- What the task requires
Answer with the exact lines of the following material from the one containing "tetragonal YRh₄B₄ (yttrium" through the one containing "tetragonal InAlSb₂ (indium", both end lines included.

- Source data
- - - -

monoclinic lithium metavanadate [P2₁/c, no. 14] / r2SCAN meta-GGA / E_f -2.53 eV atom⁻¹
tetragonal Nb₅Ge₃ / r2SCAN meta-GGA / volume per atom 16.7 Å^3/atom
monoclinic K₅CuO₄ (potassium copper oxide) [P2₁/c, no. 14] / r2SCAN+U / shear modulus 16 GPa / Young's modulus 39 GPa
monoclinic Li₂Ni₁₉Si₆O₃₂ [C2/m, no. 12] / HSE06 hybrid DFT / calculated Eg (direct) 4.43 eV
orthorhombic Bi₃TaO₇ (bismuth tantalum oxide) [Cmcm, no. 63], (010) facet / r2SCAN meta-GGA / surface energy per unit area 0.53 J m⁻²
tetragonal YRh₄B₄ (yttrium rhodium boride) [P4₂/n, no. 86] / r2SCAN meta-GGA / E_f -0.65 eV atom⁻¹
tetragonal InAlSb₂ (indium aluminum antimonide) [I4̄2d, no. 122], carriers: holes / full matrix elements in PBEsol, on HSE06's bands / mobility of holes computed using the full matrix elements 500 cm² V⁻¹ s⁻¹
rhombohedral KSbTe₂ [R3̄m, no. 166], (101̄4) facet / r2SCAN+rVV10 / E_vac − E_VBM 4.53 eV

- - - -

- Exercise answer
tetragonal YRh₄B₄ (yttrium rhodium boride) [P4₂/n, no. 86] / r2SCAN meta-GGA / E_f -0.65 eV atom⁻¹
tetragonal InAlSb₂ (indium aluminum antimonide) [I4̄2d, no. 122], carriers: holes / full matrix elements in PBEsol, on HSE06's bands / mobility of holes computed using the full matrix elements 500 cm² V⁻¹ s⁻¹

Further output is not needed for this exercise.